Mystras

The route from Kalamata to Sparti zig zags down one breathtaking, limestone gorge, up the foothills of the Taygetos on a road that has cracked and collapsed in many places after a winter of snow and heavy rain, through dark forests and past a deserted cafe at the crest, then cuts down through the even more dramatic Langarda gorge, where great plane trees at the base look insignificant beneath the towering cliffs. There are constant views of mountain summits to the south, snow-capped and forbidding.

On exiting the gorge, the side road from Tripi hugs the hillside and Mystras suddenly appears around a bend as layers of crumbling fortifications, churches and great red-roofed buildings on a small conical hill above a plain where the modern city sprawl of Sparti shines white in the sun and the smoke of tens of bonfires made from olive prunings hangs heavy in the air. As the road meanders on past villages and houses on the hillside that look out across the plain, it is clear that a home grown, tourism industry has evolved with advertisements for cherished views across the valley to the old city, car parking and refreshments. The small village of Mystras beneath the ancient city is totally devoted to the many summer visitors with hotels, restaurants and widened roads to bring in the coaches.

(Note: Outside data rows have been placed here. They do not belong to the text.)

DFT results

- Al2Ti2GeO9 (R-3c), temperature: 300: Boltzmann equation in the hybrid HSE06 orientation-averaged phonon thermal conductivity at room temperature calculated with the HSE06 hybrid functional 10.3 W m-1 K-1, κ_L along the lowest-κ direction at room temperature (HSE06, BTE) 10.14 W m-1 K-1, HSE06 Boltzmann-transport lattice thermal conductivity anisotropy (highest/lowest direction) at room temperature 1.02, average phonon linewidth as a percentage of frequency at room temperature from a BTE calculation at the HSE06 level 1.46 %, κ_C/(κ_P + κ_C) at room temperature (phonon BTE, HSE06) 8.48 %
- GaGe4As (P3m1): r²SCAN calculated band gap 0.5 eV
- TiNb3S8 (P2/m): vdW-DF-cx V/N 19 A^3/atom
- NaMoSbO4F2 (P-421m): r2SCAN+rVV10 formation enthalpy -2.2 eV atom⁻¹
- ZrPb2Ba2O6 (R-3): r²SCAN shear modulus G 13 GPa, Young's modulus E 34 GPa
- Co3YO6 (Cmcm): r²SCAN shear modulus G 85 GPa, Young's modulus E 219 GPa
- ScHf2NbN4 (Cmmm): r²SCAN formation enthalpy -1.8 eV atom⁻¹
- chalcopyrite MgSiP2, (116)-oriented surface: r²SCAN surface energy per unit area 1.1 J/m2
- ZrPbTl2Se4 (I-42m): r2SCAN+rVV10 formation enthalpy -0.8 eV atom⁻¹
- ErCsO2 (I-42d): r²SCAN K_0 43 GPa
- Zn8Hg9Ca2 (R-3m), (0001)-oriented surface: r²SCAN surface energy per unit area 0.5 J/m2
- Mg3Se4 (P21212): r2SCAN+rVV10 calculated band gap 1.9 eV
- Be4HgTe4 (R3m), temperature: 300: r²SCAN κ_L along c at room temperature (r2SCAN-BTE) 3.98 W m-1 K-1
- spinel In2MgO4, wavelength: 266, thickness: 1200, diameter: 40, bias: 3, gap: HSE06, bands: semilocal: a photodiode's simulation (drift-diffusion, with HSE06's gap and AMSET on r2SCAN's bands) bandwidth (BW) as a photodiode 21.45 GHz, QE at 266 nm 100 %, efficiency-bandwidth product 21.45 GHz, J_sat 2222.4 A/cm²
- ScAl3O6 (R3), (2-1-13) surface: r²SCAN surface energy per unit area 1.9 J/m2
- Ta5Se2 (I4/mmm): r2SCAN, from the optical spectrum ω_p,intra 3.73 eV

The rise and fall of Mystras tells of a history ‘in the middle’; like the rest of Greece and the Balkans, the Peloponnese lies between Christian west and Muslim east. The hilltop location was required for defence but the perfect topography did not prevent a succession of takeovers and episodes of occupation; the citadel at the summit was built by the Franks in 1249, then quickly lost to the Byzantine Empire to become the capital of the Despotate of Morea (Peloponnese) for 200 years. This was Mystras’ golden age; a period of construction, of palaces, monasteries and further fortifications lower down the slopes, coupled with cultural freedoms that enabled many achievements, most notably through the presence of the philosopher Plethon and his students. The writings of Plethon at Mystras, formed a principal foundation for the Italian Renaissance.

In the mid 15th Century after the fall of Constantinople, the Ottomans first conquered the Balkans then Greece. The Peloponnese was absorbed and Mystras became nothing more than a provincial capital. The Ottoman Empire fought bloody wars with the Republic of Venice for control of the region during much of the the 17th century and it was held by the Venetians from 1687 but only for 30 years. The Ottomans finally relinquished control in 1821 to the newly established kingdom of Greece. After which, during the relative peace of the rest of the 19th century, the first king, Otto (a Bavarian prince installed by the Great Powers) reestablished the town of Sparti on the plain below, which was no more than a village, and from 1834 Mystras was gradually abandoned leaving just one convent of nuns. Today it’s complex of empty medieval buildings is preserved, restored and admired; it is tranquil and spectacular; and the turbulent and at times brilliant past speaks eloquently of the future.